I know what you mean, but this is where faith comes in. Not faith in a God (though I am certain that helps) or in fate, or even in teachers or the Dharma itself. We have to have faith in ourselves.

When I first began meditation, I HATED it. However, I believed firmly that it was both good and necessary. I didn't push myself to meditate. I had faith that there would come a time when I would naturally WANT to meditate, that I would even enjoy it.

Even before I was Buddhist, and I had many questions but no answers (now I have many more questions, but, oh well) I had faith that eventually I would be able to figure it out. I had faith in my own ability and capacity. Then I found Buddhism and the Dharma held two and a half thousand years of thinking on the very subjects I had been working on for less than twenty. Most importantly, they told me to have faith in myself. Test, try, they said, you can figure it out.
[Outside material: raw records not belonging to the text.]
Mo3Rh (Pm-3n) by r2SCAN -> wavenumber of the lowest-lying optical phonon at the Brillouin zone centre (negative if imaginary) 99.60 cm⁻¹
Cu3WTi4 (P4/mmm, tetragonal) by MACE-MPA-0 (machine-learned potential) -> wavenumber of the lowest-lying optical phonon at the Brillouin zone centre (negative if imaginary) 72.98 cm⁻¹
CuCaAsF (P4/nmm, tetragonal) by PBEsol -> wavenumber of the lowest-lying optical phonon at the Brillouin zone centre (negative if imaginary) 89.38 cm⁻¹
V3Si5Ge (C2, monoclinic) by PBEsol -> wavenumber of the lowest-lying optical phonon at the Brillouin zone centre (negative if imaginary) 144.7 cm⁻¹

First-principles data

## AgZnNbO4 (space group I-4), +0.75% biaxial strain in the (001) plane
HSE06 results
mean atomic volume: 17.0 Å^3/atom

Calculated properties

compound; functional; remark; 0 K thermochemical threshold energy [eV]
electron-impact fragmentation of GeCl2 gas into the cation GeCl⁺ and the atomic anion Cl⁻; ωB97M-V//ωB97X-D3(BJ); not checked against measurements; 7.79
reaction CrOBr2(g) + e⁻ → CrBr2⁻(g) + O(g); B2GP-PLYP-D3(BJ)//ωB97X-D3(BJ); "not checked against measurements; spin-contaminated"; 2.07
VOCl + O⁺ + 2e⁻ channel in the electron ionization of gas-phase VO2Cl; CCSD(T)//ωB97X-D3(BJ); "not checked against measurements; some of this molecule's thresholds have a large triples correction"; 19.32
the gas-phase dissociative ionization e⁻ + InH3(NHMe2) → InH3⁺ (as loosely held pieces) + HNMe2 + 2 e⁻; B2GP-PLYP-D3(BJ)//ωB97X-D3(BJ); not checked against measurements; 10.42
compound	space group	system	method	remark	result	experiment
CaEuFe4Si4	Cmmm, orthorhombic	biaxially strained by -3% in the (010) plane	MACE-MPA-0 (machine-learned potential)	-	cell volume per atom 15 Å³/atom	-
Ba2TaTiO6	P4/mmm	-	DFT-PBEsol	-	lowest Γ-point phonon frequency excluding acoustic modes (imaginary reported as negative) 98.58 cm-1	-
coesite (SiO2)	-	biaxially strained by -1% in the (100) plane	DFT-r2SCAN	-	lattice parameter a 7.165 Å; cell length b 12.28 Å; lattice constant c 7.065 Å; D_calc 2.943 g/cm3; nearest-neighbor distance averaged over all atoms 1.607 Å; shortest center-to-vertex distance in the Si coordination polyhedron 1.592 Å	SiO2 (coesite, C2/c): a = 7.143, c = 12.36 Å (296 K, monoclinic setting with gamma = 120 deg, X-ray diffraction, on the paper's own axes); unstrained SiO2 (α tridymite, C2/c): density = 2270 kg/m³
hexagonal HgO	-	ε_[11-20] = +2%, uniaxial	DD-PBE0	-	calculated lowest direct band-gap energy E_dir 2.971 eV	-
Na2LiMnH6	P-3m1, trigonal	-	DFT-HSE06	-	cell volume per atom 11 Å³/atom	-
A-type Y2O3	P-3m1, trigonal	ε_[11-20] = -1%, uniaxial	DFT-r2SCAN	-	hole effective mass mh* harmonically averaged over directions 0.944 m0; ΔE vs. the undeformed cell 0.386 meV per atom; stress along the uniaxial loading direction (positive for tension) -0.831 GPa	-
MgRhSi2	P2_1/m, monoclinic	-	DFT-PBEsol	-	lattice parameter a 3.754 Å; cell length b 3.681 Å; lattice constant c 9.253 Å; D_calc 4.803 g/cm3; nearest-neighbor distance averaged over all atoms 2.488 Å; conventional unit-cell parameter β 97.34 degrees	-
Ag8Sn	I4/mmm, tetragonal	-	DFT-PBEsol	-	formation energy 0.0 eV/atom	-
Hf4N2O5	I4cm, tetragonal	-	DFT-HSE06	without LO-TO splitting	highest phonon wavenumber at q = 0 (without LO–TO splitting) 792 cm-1	-
Ba7ScBi2O2	I4/mmm, tetragonal	-	DFT-r2SCAN	-	D_calc 5.262 g/cm3; nearest-neighbor distance averaged over all atoms 3.008 Å; lattice parameter a 5.311 Å; lattice constant c 32.58 Å; avg. NN distance at the Sc site (12 neighbors) 4.213 Å	-
Mg2Au2Ga	Immm, orthorhombic	-	DFT-PBEsol	-	cell volume per atom 19 Å³/atom	-
Ag3CuBr8	R-3m, rhombohedral	external pressure of 1 GPa	AM05	-	calculated energy band gap 0.0 eV	-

According to DFT (r2SCAN), Ca3Zn2Ga in P-3m1 (+1% isotropic strain within the (10-10) plane) has a c-axis lattice parameter of 12.81 angstrom, a calculated density of 3.588 g/cm3, a mean nearest-neighbour distance of 3.151 angstrom, a minimum first-shell coordination distance d_min of Ca of 3.147 angstrom, a longest Ca bond length in the first coordination shell of 3.250 angstrom and a lattice strain perpendicular to the (10-10) planes of -0.549 %.
At the hybrid DFT (HSE06) level, Cs2TeO2F4 in I4/mmm (external pressure of 4 GPa) shows a c-axis lattice parameter of 9.545 angstrom and a calculated density of 4.891 g/cm3.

## (001) ordered Ni$_{2}$Ge$_{0.5}$Si$_{0.5}$ surface (Pnma), NM calculation
DFT-r2SCAN results
surface formation energy: 1.83 J m-2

- CuCrTeO6 (space group Pnn2): r²SCAN+U enthalpy of formation -1.39 eV per atom
- AuSi (space group Cmcm): r2SCAN rms group velocity of electrons at the Fermi energy 5.85 10⁵ m/s, a-axis plasma frequency 0.86 eV, Drude plasma frequency for E ∥ b 1.38 eV, c-axis plasma frequency 1.48 eV
- Mg6SiO8 (space group No. 225): Boltzmann equation in r²SCAN proportion of κL due to wave-like phonon tunnelling at room temperature (Boltzmann equation, r2SCAN) 4.35 %, lattice thermal conductivity anisotropy ratio κ_max/κ_min at room temperature (BTE, r2SCAN) 1.00, smallest principal value of the lattice thermal conductivity tensor at room temperature from the Boltzmann transport equation with r²SCAN 17.00 W m-1 K-1, mean relative phonon linewidth at room temperature (BTE, r2SCAN) 1.04 %, orientationally averaged κ_lat at room temperature from r2SCAN 17.0 W m-1 K-1
- Mo2B3 (space group No. 63): r2SCAN crystallographic density Dx 7.97 g/cm3, energy above the convex hull of competing phases 89 meV atom⁻¹, cohesive energy Ec 6.36 eV per atom, D(EF) 0.39 per eV per atom
- RhTbO3 (space group No. 62): r²SCAN+rVV10 crystallographic density Dx 9.07 g/cm3, energy above the convex hull of competing phases -68 meV atom⁻¹
- Al10Mn2Ca (space group No. 69): r²SCAN, with independent particles k_film(248 nm) 2.96, n (film, λ = 248 nm) 1.05
- Cd2ZnTe3 (space group Cc): Boltzmann equation in r²SCAN+rVV10 proportion of κL due to wave-like phonon tunnelling at room temperature (Boltzmann equation, r2SCAN) 3.06 %, maximum-to-minimum directional phonon thermal conductivity ratio at room temperature from vdW-corrected r²SCAN 1.12, vdW-corrected r2SCAN phonon thermal conductivity κph in the direction of poorest heat conduction at room temperature 3.79 W m-1 K-1, mean phonon Γ/ω (r2SCAN+vdW, 300 K) 1.9 %, average lattice thermal conductivity at room temperature from the Boltzmann transport equation with r2SCAN 3.95 W m-1 K-1
- AgLi3Ge (space group No. 160): r²SCAN+rVV10 enthalpy of formation -0.29 eV per atom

Calculated properties

CrVTe2I (No. 62) by r2SCAN+rVV10 -> energy above the lowest-energy combination of other phases 34 meV per atom
RbVHSe (P4/mmm) by r2SCAN+rVV10 -> energy above the lowest-energy combination of other phases 89 meV per atom
ullmannite-type IrSbSe (No. 198) by r2SCAN meta-GGA -> energy above the lowest-energy combination of other phases -120 meV per atom
Hf5Ir11Pd2Pt2 (No. 123) by r2SCAN meta-GGA -> energy above the lowest-energy combination of other phases -2 meV per atom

mBEEF gives tetragonal Ta<sub>2</sub>ZrHfGe<sub>2</sub> (space group I4mm) a volume per atom of 17.9 Å3/atom. r²SCAN predicts that monoclinic Mo<sub>2</sub>Ti<sub>2</sub>C<sub>3</sub> (space group C2/m) has a volume per atom of 11.3 Å3/atom. SevenNet-l3i5 (machine-learned potential) gives Nb2WMo4 (space group R3m) a volume per atom of 16.5 Å3/atom. GAM predicts that orthorhombic CdPb<sub>3</sub>S<sub>4</sub> (space group Pmmm) has a volume per atom of 27.1 Å3/atom.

First-principles data

Calculations on LiBa4Tl3 (R-3m) with DFT-r2SCAN yield an E_f of -0.41 eV atom⁻¹.

With DFT-r2SCAN, we obtain for Zr12AuAl3 (P4/mmm) an average Bader charge of Zr of 0.51 e, an average Bader charge of Au of -2.27 e and an average Bader charge of Al of -1.27 e.

With r2SCAN+rVV10, we obtain for Ba2NiBiN (P4/mmm) a total DOS at the Fermi energy calculated with SOC of 0.36 per eV per atom.

With DFT-r2SCAN, we obtain for HfZnPN (R-3m) an average volume per atom of 14.9 Å³ per atom.

With DFT-r2SCAN, we obtain for Mg2Pd5As2 (P4/mmm) an average Bader charge of Mg of 1.62 e, an average Bader charge of Pd of -0.55 e and an average Bader charge of As of -0.24 e.

With DFT-r2SCAN, we obtain for Y3CSe2 (Immm) an interband part of Im ε(ω) at a photon energy of 3 eV of 6.4 and an interband part of Im ε(ω) at a photon energy of 5 eV of 6.4.

With r2SCAN+rVV10, we obtain for C14H12N4PbS2 (Pc) an elastic stiffness constant C44 of 11.7 GPa, an elastic stiffness constant C55 of 11.0 GPa, an elastic stiffness constant C66 of 9.7 GPa, an elastic stiffness constant C15 of 2.7 GPa, an elastic stiffness constant C25 of 1.7 GPa and an elastic stiffness constant C35 of 14.1 GPa.

Experimentally, Sb4Se3S3 (alloy, Pnma) has a band gap of 1.33 eV (nanostructure, optical absorption). With DFT-HSE06, we obtain for Sb4Se3S3 (Pmc2_1) a calculated lowest direct bandgap of 1.60 eV, a calculated band gap including spin-orbit coupling of 1.42 eV and a calculated E_g^dir (with SOC) of 1.54 eV.

Calculations on orthorhombic holmium manganite with r2SCAN+U yield an E_f of -3.08 eV atom⁻¹.

With DFT-r2SCAN, we obtain for BaCu2GeSeS3 (P1) an average Bader charge of Ba of 1.53 e, an average Bader charge of Cu of 0.40 e, an average Bader charge of Ge of 1.31 e, an average Bader charge of Se of -0.81 e and an average Bader charge of S of -0.95 e.

With DFT-r2SCAN, we obtain for Ba2ThO4 (Pbam) an E_f of -3.40 eV atom⁻¹.

With DFT-HSE06, we obtain for YCrPaO6 (P312) a calculated lowest direct bandgap of 2.08 eV and a calculated band gap including spin-orbit coupling of 2.06 eV.

With DFT-r2SCAN, we obtain for Ti2RhSi2 (P4/mbm) a first-neighbor distance r(Rh–Si) of 2.37 angstrom and a first-neighbor distance r(Ti–Si) of 2.59 angstrom.

Calculations on LuAlB4 (Pbam) with DFT-r2SCAN yield a g(E_F) of 0.12 per eV per atom.

Calculations on CrTa2F12 (P-1) with r2SCAN+U+rVV10 yield a net magnetization of 0.27 μB per atom.

Calculations on Ca2Ag4Zn5 (Fmmm) with DFT-r2SCAN yield a hyperbolic bandwidth of 0.00 eV and a mean imaginary part of the interband dielectric function from 800 to 2500 nm of 35.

- Ba2Pd6AlSb [R-3m]: vdW-DF3-opt2 electronic DOS in a window of about ±0.2 eV centered on the Fermi energy 0.362 states/eV per atom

So when I get discouraged and think I have so far to go, or that my life doesn't measure up to the kind of practice I know I'm capable of, I just remember this:

We are all Buddhas.

Stuff said...

I've only read one of Trungpa's books - 'Cutting Through Spiritual Materialism'. It was fantastic. I've brought some other books of his, but so far haven't been able to get into them.

I remember at one stage, I was so confused about Buddhism - I should act this way or that way - but yet I acted very poorly. His Spiritual Materialism book suggested giving up completely, which I did for a while, and felt so much better. Then I could get back into it all with less attachments - that book was fantastic.

Er, anyway, going off topic a bit, sorry :(

greenfrog said...

I understand this from your note:

The universe is knowable (enlightenment/end of suffering is possible), and we can align ourselves with it (there is a dharma/path that leads there).

Thanks, Monica (Buddha). :-)

Monica said...

There's about a hundred million paths that lead there. :-) Ain't that cool?